Just like being able to tie a bow tie, sail a yacht and and win a fight, a good cocktail repertoire is something every gentleman ought to have up his sleeve. A well-made cocktail can impress the ladies, relax the atmosphere of a tense business deal, and get everyone in the party spirit at a moments notice. Of course, different situations call for different concoctions, and it’s no good just serving indiscriminate gin and tonics to everyone.
Sadly cocktail making is not something they teach in school these days, so Gentleman’s Journal have done the research for you and compiled a list of tipples for every situation.
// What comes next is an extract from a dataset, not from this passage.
Computed values

With Boltzmann equation in r2SCAN, we obtain for CdGeP2 chalcopyrite a coherence fraction κC/(κP + κC) at 300 K from r2SCAN BTE calculations of 0.97 %, a lattice thermal conductivity anisotropy ratio κ_max/κ_min at 300 K (BTE, r2SCAN) of 1.00, a lowest directional κL at 300 K (r2SCAN, phonon BTE) of 13.97 W m-1 K-1, a mean phonon Γ/ω at 300 K (r2SCAN BTE) of 0.68 % and a Tr(κL)/3 at 300 K from DFT (r2SCAN) and the Boltzmann transport equation of 13.97 W m-1 K-1. As measured, it has a thermal conductivity of 0.11 W/(cm K) (polycrystal, 298.2 K, n-type, stoichiometric).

One to impress clients: The Negroni
Show you mean business with this suave and sophisticated cocktail, which according to legend was invented in Florence for Count Camillo Negroni almost a century ago. A pre-dinner favourite that is deceptively simple to make, the Negroni has a complex balance of sweet, bitter and herbal flavours.
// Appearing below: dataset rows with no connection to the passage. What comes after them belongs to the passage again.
{"compound": "2H-aluminum nitride", "system": "Mg_Al-Si_Al complex, in its lowest form at each charge", "method": "HSE", "remark": "not checked against measurements", "relaxation volume (charge +1, Fermi level at the valence band top) [Å³]": 1.8, "relaxation volume (charge +1, Fermi level at the conduction band bottom) [Å³]": 8.7, "slope of the formation energy with tensile biaxial strain in the (001) plane (charge +1, Fermi level at the valence band top) [meV/%]": 0, "slope of the formation energy with tensile strain under uniaxial stress along [100] (charge +1, Fermi level at the valence band top, minimum over orientations) [meV/%]": -9, "slope of the formation energy with tensile strain under uniaxial stress along [100] (charge +1, Fermi level at the valence band top, maximum over orientations) [meV/%]": 5}
{"compound": "non-crystalline In–Ga–Zn oxide with [In]:[Ga]:[Zn] = 2:1:3", "system": "In atom (bonded to 6 O; 3.07 Å from the defect) at interstitial H (charge -1; as H on metal; nearest metals Zn at 1.6 Å, Zn at 1.7 Å, In at 2.9 Å, In at 3.1 Å and Zn at 3.3 Å)", "method": "LAK on r²SCAN geometries", "remark": "such values missed their lab check, which had only other elements; a learned potential made the glass; usually not the lowest form at this charge", "quadrupole coupling C_Q of ¹¹⁵In [MHz]": -83}
{"compound": "Si-for-Hf substitution at the (100)-plane 180° ferroelectric domain wall in o-phase (Pca2_1) Hf0.5Zr0.5O2", "system": "with the tetragonal pattern kept and the polar layers in register, cations ordered in planes that alternate along c, charge 0, defect at (0, 0, 0) of the non-polar parent's cell, one defect per 51 Å² of wall", "method": "r²SCAN+rVV10", "remark": "not checked against measurements; the defect partly reverses its neighbours", "size of its energy difference between the two domains [eV]": 0.015}
{"compound": "dissociative electron ionisation of isolated Hf(NH3) (products: Hf, NH3⁺, 2 e⁻)", "method": "CCSD(T)//ωB97X-D3(BJ)", "remark": "not checked against measurements; an atom's spin-orbit lowering may be too small", "thermochemical threshold energy at 0 K [eV]": 10.71}
{"compound": "the gas-phase reaction Ti(OEt)4 → Ti(OH)(OEt)3 + C2H4", "method": "r²SCAN-D4//PBE0-D3(BJ)", "remark": "not checked against measurements", "activation enthalpy at 298 K (one step) [kJ/mol]": 244.3}
{"compound": "gaseous Mo(PhEt)(CO)⁻", "system": "doublet, anion of: carbonyl(ethylbenzene)molybdenum", "method": "PBE0-D3(BJ)//ωB97X-D3(BJ)", "electronic energy of the quartet relative to the doublet [eV]": 0.26}
{"compound": "titanium aluminide", "space_group": "P4/mmm, #123", "system": "C bound to the Al vacancy, C next to 4 Ti and 1 Al", "method": "PBEsol on rescaled r²SCAN geometries", "remark": "not checked against measurements; run without spin, though r2SCAN would give the crystal moments", "binding energy of interstitial C to the vacancy (positive if they attract, without zero-point energy) [eV]": 0.11, "binding energy of interstitial C to the vacancy (positive if they attract, with zero-point energy from r2SCAN) [eV]": 0.11}
{"compound": "aqueous cleavage of the Ga-O bond of Ga(OH)2(H2O)-OZn(OH)(H2O)2 (a cluster model of an oxide of In, Ga, Zn or Sn, such as IGZO or ITO) by H2O2 (keeping its O-O bond)", "system": "3 further explicit waters, etchant at 1 mol/L, a path on which the metal first binds the new group", "method": "ωB97M-V/SMD//B3LYP-D4", "remark": "this method missed its lab check; includes the metal's uptake of water; the metal may hold too few waters; forms with a further bridge, which can be much lower, were left out", "electronic energy of the reactant complex relative to the separated reactants [kJ/mol]": -75.1, "electronic energy of the first transition state relative to the separated reactants (Ga-O forms and H transfer) [kJ/mol]": -31.5, "electronic energy of the intermediate relative to the separated reactants (with the bond whole and a new group other than water on the metal) [kJ/mol]": -64.6, "electronic energy of the second transition state relative to the separated reactants (Ga-O breaks) [kJ/mol]": -14.1, "electronic energy of the product complex relative to the separated reactants [kJ/mol]": -49.9}
{"compound": "rhodium silicide (011)", "space_group": "Pnma, #62", "system": "outer planes as cut: Si2/Si2/Rh2/Rh2 at depths of 0.0/1.1/1.8/2.1 Å, axes: 5.6 × 3.1 × 6.4 Å", "method": "rev-vdW-DF2", "remark": "not checked against measurements", "surface energy (at mid-range chemical potentials) [J/m²]": 2.0, "surface energy (Si-poor limit) [J/m²]": 2.4, "surface energy (Si-rich limit) [J/m²]": 1.6}
{"compound": "Co3HfB2", "space_group": "P6/mmm, #191", "system": "r2SCAN structure", "method": "r²SCAN + Boltzmann transport with a constant relaxation time", "remark": "this method missed its lab check on Hall coefficients for a constant mean free path; the lattice has imaginary phonons at 295 K in one or more functionals; so anisotropic that a polycrystal's value can lie far from the mean", "ordinary weak-field Hall coefficient at 295 K (negative if electron-like) (field along a) [×10⁻¹⁰ m³/C]": 1.09, "ordinary weak-field Hall coefficient at 295 K (negative if electron-like) (field along c) [×10⁻¹⁰ m³/C]": -1.75, "ordinary weak-field Hall coefficient at 295 K (negative if electron-like) (averaged over directions) [×10⁻¹⁰ m³/C]": 0.142}
{"compound": "ScBr3/Al3Sc(111) with mixed Al/Sc termination", "method": "optB88-vdW//rev-vdW-DF2", "remark": "the same calculation in rev-vdW-DF2 missed its lab check on binding energies", "harmonic free energy of adsorption at 10 Pa (200 °C) [eV]": -1.90, "harmonic free energy of adsorption at 10 Pa (300 °C) [eV]": -1.62, "harmonic free energy of adsorption at 10 Pa (400 °C) [eV]": -1.35}
{"compound": "gaseous PdBr", "method": "ωB97M-V//PBE0-D3(BJ)", "ground-state spin multiplicity": 2}
{"compound": "outward diffusion of H at the Si-terminated C54-TiSi2(111) surface", "system": "axes a < b < c, the most weakly bound atom of an adsorbed layer of 10.3 H atoms/nm² (7 per cell), with the others left on the surface, from its most stable site up to 2.15 Å deep to that on the surface", "method": "rev-vdW-DF2", "remark": "not checked against measurements; the clean surface is partly reconstructed; the shallow and deep sites lie at nearly one depth; the layer reconstructs the surface, and other reconstructions may be lower", "overall barrier (without zero-point energy) [eV]": 0.43, "zero-point correction to the barrier [eV]": -0.03, "rate prefactor (300 °C) [s⁻¹]": 9e+12}
{"compound": "CH3CHNCH3* dissociation to CH3CNCH3* + H* on the NiAl(110) surface exposing both Al and Ni", "method": "harmonic transition-state theory on rev-vdW-DF2", "remark": "this method missed its lab check on barriers", "log10 of the forward rate constant in s⁻¹ (200 °C)": 7.3, "log10 of the forward rate constant in s⁻¹ (300 °C)": 7.9, "log10 of the forward rate constant in s⁻¹ (400 °C)": 8.4, "log10 of the backward rate constant in s⁻¹ (300 °C, per site at unit coverages)": 7.2, "log10 of the reaction probability per collision from the gas (300 °C)": -0.5}
{"compound": "α-quartz SiO2(0001) surface at a geminal hydroxyl coverage of 9.7 nm⁻²", "system": "surface O atom (bonded to H and Si, and to Hf of the adsorbate; donating an H bond to O; 0.1 Å above the adsorbate-free surface's top heavy atom) beside the adsorbed product of the step O-H* + HfCl4 → O-HfCl3* + HCl, coverage 0.70 per nm²", "method": "PBEsol ΔSCF on r²SCAN+rVV10 geometries", "remark": "its lab check passed, but had no case like this; the product may have lower forms", "core-level O 1s binding energy (from the vacuum level of the adsorbate-free surface, calibrated to one measured line) [eV]": 538.96, "core-level O 1s binding-energy shift (relative to the substrate's own line) [eV]": 0.99}
{"compound": "diffusion of N within the plane of the Σ3 (111)/[1-10] symmetric tilt GB of FCC Rh", "method": "RPBE", "remark": "the same calculation in r2SCAN missed its lab check", "segregation energy from its most stable site in bulk Rh (negative if bound) [eV]": 0.00}
{"compound": "the gas-phase dissociation Nb(NtBu)Cl2 → Nb(NtBu)Cl + Cl", "method": "ωB97M-V//ωB97X-D3(BJ)", "remark": "not checked against measurements", "bond dissociation energy at 0 K [eV]": 4.96}
{"compound": "clean Mo(110)", "system": "W atom (in C4O4W; bonded to 4 C and O, and to 2 Mo of the surface) of the adsorbed product of the step W(CO)5* → W(CO)4* + CO* (earlier: W(CO)6 dissociates at its bond to CO), coverage 0.89 per nm²", "method": "RPBE ΔSCF on r²SCAN+rVV10 geometries", "remark": "its lab check passed, but had no case like this; its calibration, in a metal, may not carry over; the product may have lower forms; less sure for a transition metal in a compound", "core-level W 4f7/2 binding energy (from the Fermi level, calibrated to one measured line) [eV]": 31.62}
{"compound": "oxidation of the Ge–Te bond in the GeTe cluster model GeH2(OH)-TeGeH3 by Br2 in aqueous solution", "system": "3 further explicit waters, etchant at 1 mol/L, multistep oxidation", "method": "LC-ωPBE-D3(BJ)/SMD//B3LYP-D4", "remark": "this method missed its lab check", "Gibbs energy of the reactant complex relative to the separated reactants (25 °C) [kJ/mol]": 43.8, "Gibbs energy of the intermediate relative to the separated reactants (with the bond whole, 25 °C) [kJ/mol]": -55.6, "Gibbs energy of the product complex relative to the separated reactants (25 °C) [kJ/mol]": -142.9}
{"compound": "zinc-blende GaAs", "space_group": "F-43m", "system": "Ir on Ga's site", "method": "DD-RSH-CAM", "remark": "a charge may not be stable", "highest stable charge [e]": 2, "lowest stable charge [e]": -2}
{"compound": "reaction Co(CH2CHCH2)(CO)3(g) → Co(s) + C2H4(g) + 1/2 C2H2(g) + 3 CO(g)", "method": "optB88-vdW//rev-vdW-DF2", "remark": "this method missed its lab check, putting depositions too far uphill", "electronic reaction energy [eV]": 3.69, "reaction free energy with each gas at 1 bar (200 °C) [eV]": 0.99, "reaction free energy with each gas at 1 bar (300 °C) [eV]": 0.48, "reaction free energy with each gas at 1 bar (400 °C) [eV]": -0.02}
## orthorhombic Sr2CrO3H (space group Immm)
r2SCAN results
remark: not the ground state
cell volume per atom: 12.8 Å^3/atom

## tetragonal CdHgTiSe4 (space group I-4)
PBEsol results
cell volume per atom: 26.6 Å^3/atom

## C6H10N2O4 (space group Ibam), at 4 GPa
r2SCAN+D3(BJ) results
cell volume per atom: 7.0 Å^3/atom
experiment: C6H10N2O4 (Ibam) at ambient pressure: volume = 8.17 Å³/atom (293 K, diffraction)

## Au3AgIn3Sb2 (space group I-4m2), -2% biaxial strain in the (110) plane
PBEsol results
cell volume per atom: 23.2 Å^3/atom

## rhombohedral CdPb3S3Se (space group R3m)
SevenNet-0 (machine-learned potential) results
cell volume per atom: 26.0 Å^3/atom

## AlB2-type ZrB2, under uniaxial strain of -2% in the [1-100] direction
r2SCAN results
cell volume per atom: 10.1 Å^3/atom
experiment: unstrained ZrB2 (P6/mmm): volume = 10.18 Å³/atom (diffraction)

## hexagonal BaSc2Al2O7 (space group P63/m), at 4.5 GPa
r2SCAN+rVV10 results
cell volume per atom: 13.0 Å^3/atom

## hexagonal YNi3B2 (space group P6/mmm)
PBEsol results
cell volume per atom: 10.9 Å^3/atom

## tetragonal Rb3NbO8 (space group I-42m)
r2SCAN results
cell volume per atom: 16.7 Å^3/atom

## orthorhombic In3Al2As3Sb2 (space group Imm2)
r2SCAN results
cell volume per atom: 28.7 Å^3/atom

## monoclinic W2VS3Se3 (space group Cm), -1.5% isotropic strain within the (100) plane
r2SCAN+D3(BJ) results
cell volume per atom: 18.6 Å^3/atom

## C20H8N2S4 (space group P21), at 4.5 GPa
rev-vdW-DF2 results
cell volume per atom: 10.0 Å^3/atom
experiment: C20H8N2S4 (P21) at ambient pressure: volume = 12.16 Å³/atom (298 K, diffraction)

## monoclinic CdGa4Sb4Se (space group Cm)
PBEsol results
remark: doubtful: it relaxed to a cell whose proportions differ from the given one's by over 8%
cell volume per atom: 28.5 Å^3/atom

## tetragonal BeAu2GeO4 (space group I-4)
r2SCAN results
cell volume per atom: 12.0 Å^3/atom

## NaCl-type InP
GFN1-xTB (tight binding) results
cell volume per atom: 20.1 Å^3/atom
experiment: InP (F-43m): volume = 25.03 Å³/atom (diffraction)

## triclinic PbBiAsO5 (space group P-1)
r2SCAN results
cell volume per atom: 16.2 Å^3/atom

## monoclinic KC2N2I (space group C2/m)
r2SCAN results
cell volume per atom: 25.0 Å^3/atom

## hexagonal Ti6NiAs2 (space group P-62m)
HISS results
cell volume per atom: 15.2 Å^3/atom

## orthorhombic SbPOCl8 (space group Pnma), at 0.5 GPa
r2SCAN+D3(BJ) results
cell volume per atom: 25.1 Å^3/atom
experiment: SbPOCl8 (Pnma) at ambient pressure: volume = 26.86 Å³/atom (diffraction)

## α-PbO2-type GeO2 (space group Pbcn)
HSE06 results
cell volume per atom: 9.1 Å^3/atom
experiment: GeO2 (P42/mnm): volume = 9.22 Å³/atom (diffraction)

## orthorhombic Ba2Lu2O5 (space group Ima2)
SevenNet-0 (machine-learned potential) results
cell volume per atom: 18.2 Å^3/atom

## orthorhombic CTe2 (space group Pbcn)
HSE06+D3 results
cell volume per atom: 38.7 Å^3/atom

## cubic HfAuAg4 (space group F-43m)
PET-MAD-S 1.6 (machine-learned potential) results
cell volume per atom: 18.0 Å^3/atom

## monoclinic Zn5SeTe4 (space group Cm)
CHGNet 0.3.0 (machine-learned potential) results
cell volume per atom: 28.4 Å^3/atom

## monoclinic BeSn2ZnTe4 (space group C2/m), -2% isotropic strain within the (001) plane
PBEsol results
cell volume per atom: 24.9 Å^3/atom

## monoclinic C10H18 (space group P21/c), at 2 GPa
HSE06+D3 results
cell volume per atom: 6.5 Å^3/atom
experiment: C10H18 (P21/c) at ambient pressure: volume = 7.68 Å³/atom (100 K, diffraction)

## ε-MoO3, -0.5% isotropic strain within the (001) plane
LDA results
cell volume per atom: 11.8 Å^3/atom
experiment: unstrained MoO3 (Pnma): volume = 12.69 Å³/atom (diffraction)

## tetragonal SrO3 (space group P-421m)
r2SCAN results
cell volume per atom: 12.5 Å^3/atom

## orthorhombic CuAg5 (space group Cmmm)
PET-OMat-S (machine-learned potential) results
cell volume per atom: 16.9 Å^3/atom

## tetragonal SrPd2Si2 (space group P4/nmm)
HSE06 results
cell volume per atom: 18.5 Å^3/atom

## tellurite (TeO2), under uniaxial strain of +1.6% in the [001] direction
HSE06+D3 results
cell volume per atom: 15.9 Å^3/atom
experiment: unstrained TeO2 (Pbca): volume = 15.36 Å³/atom (diffraction)

## orthorhombic V3Ga3Al2 (space group Pmmm)
PBEsol results
cell volume per atom: 14.0 Å^3/atom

Equal parts dry gin, vermouth and Campari, shaken and served on the rocks with a slice of orange.
One for last-minute parties: Rum punch
When a sunny BBQ merges into spontaneous evening revelry and the rosé runs out, it’s always good to have something you can rustle up to keep the good vibes going. A Caribbean-esque Rum Punch is a classic choice if theres a group of you, as you don’t have to faff around making individual drinks in the cocktail shaker. Follow the rhyme: one of sour, two of sweet, three of strong, four of weak.
1 cup fresh lime juice
2 cups grenadine syrup
3 cups light rum
4 cups orange and pineapple juice
Mix all the ingredients together in a punch bowl and garnish with sliced fruit and grated nutmeg.
One for the ladies: Porn Star Martini
As long as she isn’t offended by the name, you’re on to an absolute winner with this passion fruit twist on the classic martini. It’s exotic, it’s refreshing, and once you’ve got the ingredients, it’s extremely easy to make, meaning you’re not in danger of messing up.
25ml Belvedere Vodka
25ml Passoa (Passion Fruit Liqueur)
25ml Passion Fruit Puree
1 Teaspoon vanilla essence
Shot of Prosecco
Shake all the ingredients except the prosecco, and strain into a martini glass. Serve the champagne on the side, and float half a passion fruit on top as a garnish.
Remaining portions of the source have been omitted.